The whole of The Clash‘s Sandinista! might be almost too much to take for the first 40 years of listening, but one day you’ll wake up and it’ll all make perfect sense. It’s an exhaustive listen, a triple album that cliché would have you believe would be better off trimmed to a double, but it’s great precisely because it’s so sprawling and genre-hopping: dub reggae, punk rock, soul, rockabilly, whacked-out proto hip-hop, stadium-sized riffage, Clashified covers of Mose Allison, the Equals and The Clash themselves (how meta, the hipsters might say today)…. you name it, Sandinista! has it all.

Side 1 of 6 sets the entire stall out, spinning wildly through the perennially groovy Magnificent Seven and the take-it-to-church Supremes stomp of Hitsville U.K. via Junco Partner‘s head-nodding roots reggae before alighting on Ivan Meets G.I. Joe.

Ivan… comes at you like a rush of hot dusty, musty air from out of the westbound tunnel at Ladbroke Grove underground station, a clattering, echoing, rattling racket that arrives suddenly, hangs about for a prime-time 3 minutes then rushes off again, a blown-up trail of what the fuck was that? left in its wake. Four songs in and The Clash have merged more ideas and genres than most bands would dare to tackle in a lifetime.

The ClashIvan Meets G.I. Joe

A fantastically-arranged track and surely a blueprint for the future Rock The Casbah, Ivan Meets G.I. Joe is a Cold War dance-off that predates Frankie’s Two Tribes by a good three and a half years. Where Frankie revelled in the fight, The Clash suggest the two superpowers might be better off hitting the dancefloor than one another. The entire track is smothered in added bleeps and whooshes, Howitzer explosions and rapid-fire machine gun fire. It’s certainly dance music Jim, just not as we know it.

Joe Strummer may have written the vast majority of the words, but it’s the drummer that this track really belongs to. Arranged by Topper Headon, he incorporates pounding piano, a juddering brass section and a tight-but-loose disco drum beat that showcases his talents. In concert, the track afforded Topper his Ringo moment, the spotlight leaving the other three to jump about in the shadows for the duration. Y’can say what y’like about Topper, but you won’t hear many bad words about Ivan Meets G.I. Joe.

Forever principled, The Clash eschewed individual songwriting credits on Sandinista! Lower royalty payments would allow them to sell the album at a fan-friendly price and despite pressure from those at CBS, they were adamant that the entirety of the album they’d presented would be the album that was released.

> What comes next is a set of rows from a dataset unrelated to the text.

PBE gives Pt2Mo-type MoNi2 (ε_biax = +1% in the (001) plane) a volume of 12.4 Å³ per atom.
PBEsol predicts that Au3Zn (space group Pm-3m) has a volume of 16.3 Å³ per atom. When Au3Zn (Cmce) is measured, the volume is 16.26 Å³/atom (diffraction).
r2SCAN predicts that Ir4Cd (space group R-3m, rhombohedral) (ε_biax = +1.5% in the (0001) plane) has a volume of 15.4 Å³ per atom.
LDA gives GeSc2Te4 (space group I-4m2, tetragonal) a volume of 27.4 Å³ per atom.
PBEsol predicts that ordered Sn0.25Si0.75C (space group R3m, rhombohedral) has a volume of 12.5 Å³ per atom.
PBEsol predicts that In2AlN3 (space group P-3m1, trigonal) has a volume of 11.1 Å³ per atom.
PBE+D3(BJ) predicts that ZrHf2S4Se2 (space group P3m1, trigonal) (ε_biax = +1% in the (0001) plane) has a volume of 22.9 Å³ per atom.
SevenNet-l3i5+D3(BJ) (machine-learned potential) gives KNbSe3 (space group R3m, rhombohedral) a volume of 27.2 Å³ per atom.
r2SCAN gives YScIn2N4 (space group Pm, monoclinic) (ε_biax = +1.5% in the (001) plane) a volume of 13.2 Å³ per atom.
PBE gives WMo3N2 (space group Imm2) (-0.8% biaxial strain in the (100) plane) a volume of 12.1 Å³ per atom.
PBE predicts that ScInN2 (space group P3m1) (+1.5% biaxial strain in the (0001) plane) has a volume of 15.6 Å³ per atom.
PET-OMAD-S (machine-learned potential) gives CuPt-ordered GaP0.5As0.5 (uniaxial strain ∥ [11-20]: +2%) a volume of 21.6 Å³ per atom.
PBEsol predicts that Sc5Al2N7 (space group C2/m, monoclinic) (ε_biax = -1% in the (001) plane) has a volume of 10.3 Å³ per atom.
PBE gives InGaBi2 (space group P3m1) a volume of 36.5 Å³ per atom.
PBEsol gives zirconium mononitride (space group P6_3/mmc, hexagonal) a volume of 11.8 Å³ per atom. Measurements on ZrN (Fm-3m) find a volume of 11.99 Å³/atom (diffraction).
PET-MAD-S 1.6 (machine-learned potential) predicts that PbSi4C5 (space group R3m, rhombohedral) has a volume of 11.9 Å³ per atom.
EAM (force field) predicts that Ti2W3 (space group Fmmm, orthorhombic) (ε_biax = -1.5% in the (010) plane) has a volume of 16.2 Å³ per atom.
PBE predicts that Ti6NbN7 (space group R-3m, rhombohedral) has a volume of 9.8 Å³ per atom.
PBE predicts that Er6Mn23C (space group Fm-3m) has a volume of 14.4 Å³ per atom.
PET-OMat-S (machine-learned potential) predicts that La2CoHfO6 (space group P4/mmm, tetragonal) has a volume of 13.2 Å³ per atom.
PBEsol gives In4GaAlN6 (space group Cm, monoclinic) (uniaxial strain ∥ [001]: -1%) a volume of 13.8 Å³ per atom.
PBEsol predicts that Nb5P6 (space group P63/mcm) (+0.75% biaxial strain in the (0001) plane) has a volume of 16.5 Å³ per atom.
PBE+rVV10L gives SnSi2 (space group P3m1, trigonal) a volume of 24.9 Å³ per atom.
PET-MAD-S 1.6 (machine-learned potential) gives Ga2AlN3 (space group P3m1, trigonal) a volume of 11.1 Å³ per atom.
PBEsol gives ZrWTe8 (space group P422, tetragonal) (ε_biax = +1% in the (110) plane) a volume of 29.3 Å³ per atom.
PET-OMAD-S (machine-learned potential) gives Al6N5P (space group P3m1, trigonal) a volume of 11.7 Å³ per atom.
r2SCAN gives GaAl2PAs2 (space group I-4m2) a volume of 22.0 Å³ per atom.
MACE-MPA-0 (machine-learned potential) predicts that ZrSn3O8 (space group P3m1, trigonal) has a volume of 30.6 Å³ per atom.
SevenNet-0 (machine-learned potential) predicts that ordered Ga0.8Al0.2As (space group Imm2, orthorhombic) (uniaxial strain ∥ [010]: +2.25%) has a volume of 24.0 Å³ per atom.
r2SCAN+D4 predicts that thulium monoantimonide (space group Fm-3m, cubic) has a volume of 29.6 Å³ per atom. In the lab, TmSb (Fm-3m) shows a volume of 29.65 Å³/atom (diffraction).
PET-OMat-S (machine-learned potential) predicts that ordered Ga0.5Al0.5N (space group P3m1, trigonal) has a volume of 11.2 Å³ per atom.
GFN1-xTB (tight binding) gives Al4P2AsSb (space group Pmm2, orthorhombic) (at 6 gigapascals) a volume of 20.6 Å³ per atom.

Turning money into rebellion (!) they gave up all royalties on the first 200,000 copies sold, enabling the six sided album to be sold for not much more than the price of a standard LP. Can you imagine any act suggesting this nowadays?! (Can you imagine (m)any acts selling 200,000 albums nowadays?)

My copy of Sandinista! came from a second-hand record shop in Liverpool. A victim of the punk wars, its sleeve had seen better days, but the three records (and the copy of the Armagideon Times inside) were in amazingly well-preserved condition. For the price of a medium Costa, it was rescued and rehoused and won’t be going anywhere other than my turntable ever again. Like all the best albums, every time it plays, it throws up something new. I’m sure you knew that already though.